FT-MPI recognized the need for both styles of communication channel
handling. They supported two modes: CONTINUE which is basically what
we have specified so far, and RESET which cancels all inflight
messages. See Section 2.1.3 in [1] and Section 2.2 in [2] for further
explanation and examples of applications that prefer one over the
other.

I am proposing a new operation MPI_COMM_DRAIN_ALL.

MPI_COMM_DRAIN_ALL(comm)
 IN comm communicator to drain (handle)

MPI_COMM_DRAIN_ALL is a fault tolerant collective call that flushes
all point-to-point messages on a communicator, and cancels outstanding
operations that have not completed at the end of the call. This solves
the problem with canceling sends, since both sides are explicitly
participating in the operation and can agree upon completion.
Outstanding requests are either completed successfully, completed with
MPI_ERR_PROC_FAIL_STOP (if interacting with a failed process), or
canceled.

We could also think about combining MPI_COMM_DRAIN_ALL with the
MPI_COMM_VALIDATE through either an argument to the function or new
function call (MPI_COMM_VALIDATE_AND_DRAIN). This might be implemented
in similar way as the MPI_COMM_VALIDATE or using a technique like in
[3]. Or an implementation may choose to drop all messages that have
not been completed yet at either the request level and/or network
level.

I don't know if a 2-sided drain will be useful, but it might be.
MPI_COMM_DRAIN(comm, peer) which drains only the messages between the
caller and the specified peer. I see a strong usecase for
MPI_COMM_DRAIN_ALL, but wanted to mention this alternative in case
others have a good usecase for it.

There is a slight issue with unblocking outstanding communication when
a new failure happens. Consider:
Proc 0     |   Proc 1
-----------+-------------
Recv(1)    |
/******** Proc 2 fails ****/
           | Recv(2)
           | -> Error
           | MPI_Comm_drain_all()
Proc 0 is still waiting in Recv(1), and we need to interrupt it so
that it can join the MPI_Comm_drain_all() collective. I see two
solutions to this. I have a slight preference for the first since it
has the least number of questions associated with it.

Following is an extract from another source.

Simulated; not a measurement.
{"formula": "NiSnTaO6", "space_group": "P4_2nm", "property": "magnetic ground state among collinear orders", "method": {"name": "r²SCAN+U (U = 2.4 eV on Ni)", "program": "dft", "known_error": "On oxides and halides with a U in our tests, it told rightly whether a magnet has a net moment or is an antiferromagnet in 158 of 184, missed measured ordered moments by 0.3 μB on average, and gave an order to 10 of 11 that really have none. Its competing phases and elements may have used one too. Put on one zero, their energies agreed within 0.13 meV per atom in nine of ten, but about one magnetic run in fifty ended in another state."}, "notes": ["The moments are spins alone, and a site's is that within a sphere whose radius is about 0.4 of its atom's shortest bond.", "A label such as O1 counts that element's sites, in the structure's order.", "The values with spin–orbit coupling rest on a further run, with no atom moved and the spins started along c. All the others leave it out.", "In our tests on oxides, the gap in r²SCAN with a U missed measured ones by 0.5 eV on average, and was about as often too wide as too narrow."], "caution": "Some of these results are doubtful; see the notes after them.", "structure": {"cell": {"a": 4.704, "c": 9.103}, "sites": [["Ni", "2a", 0, 0, 0], ["Sn", "2a", 0, 0, 0.3329], ["Ta", "2a", 0, 0, 0.6646], ["O", "4c", 0.1877, 0.1877, 0.8354], ["O", "4c", 0.1951, 0.1951, 0.1599], ["O", "4c", 0.1965, 0.1965, 0.5067]], "relaxed_in": "r²SCAN+U (U = 2.4 eV on Ni)", "starting_structure": "a calculated one from the Alexandria database"}, "values": {"magnetic_order": "ferromagnetic", "kind_of_order_is_decided_in_this_method": true, "net_moment_μB_per_formula_unit": 1.0, "magnetisation_T": 0.12, "site_moments_μB": {"Ni": 1.14, "O1": -0.07, "O2": -0.07, "O3": 0.03}, "with_spin_orbit": {"sizes_of_spin_moments_μB": {"Ni": 1.14}, "net_spin_moment_μB_per_formula_unit": 1.0}, "without_it_on_the_same_k_points": {"sizes_of_spin_moments_μB": {"Ni": 1.14}, "net_spin_moment_μB_per_formula_unit": 1.0}, "list_of_orders": [{"order": "parallel spins", "energy_meV_per_magnetic_atom": 0}, {"order": "spins opposed in all of the Ni–Ni pairs at 4.70 Å and half at 5.64 Å", "energy_meV_per_magnetic_atom": 2.6}, {"order": "spins opposed in none of the Ni–Ni pairs at 4.70 Å and half at 5.64 Å", "energy_meV_per_magnetic_atom": 11.5}, {"order": "spins opposed in half of the Ni–Ni pairs at 4.70 Å and half at 5.64 Å", "energy_meV_per_magnetic_atom": 12.5}]}, "ground_state": {"method": "r²SCAN+U", "program": "dft", "energy_above_hull_meV_per_atom": 105}, "notes_on_the_results": {"notes": ["By their coarse meshes of k-points, the list's energies can be several meV off.", "This is the lowest state found from eight collinear starts. The list's distances and energies, per Ni, are from rougher runs with fewer k-points, on the structure relaxed from parallel spins. With the full k-points, and relaxed only where that promised a gain, the best other state lies 2.6 meV per Ni higher. The best other state turns over less often than the simplest orders do, as with two layers up and two down, or unevenly, as with one spin in four. Against parallel spins, the lowest of the simplest lies at +12.8 meV per Ni with the full k-points. The list leaves out further states, from +14.5 up.", "The electrons with a U may settle in several states, and this is the lowest that a search found in this cell."]}}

First, we have the FailHandler which is triggered whenever a process
learns of a new failure. From within the FailHandler function we could
allow the user to use MPI_Comm_drain_all(). This would be the one
exception to the 'use only local operations' rule, and would allow the
user to complete the Recv(1) in the example above from inside the
FailHandler.

Secondly, we could generalize the MPI_ERR_ANY_SOURCE_DISABLED into a
general interrupt error condition (MPI_ERR_INTERRUPT). So similar to
how select() will return an EINTR when a signal occurs, so will MPI
when a process failure occurs. Users can then continue waiting on the
receive or cancel it - similar to what we currently specify for
MPI_ANY_SOURCE. There are issues with making this the default behavior
since if an application does not want this capability the interrupt
can distract their computation, and cause problems with matching
messages if they use blocking point-to-point operations.

What do you think?

-- Josh

[1] http://hpc.sagepub.com/cgi/content/abstract/19/4/465
[2] http://dl.acm.org/citation.cfm?id=1065944.1065973
[3] http://portal.acm.org/citation.cfm?id=214451.214456

-- 
Joshua Hursey
Postdoctoral Research Associate
Oak Ridge National Laboratory
http://users.nccs.gov/~jjhursey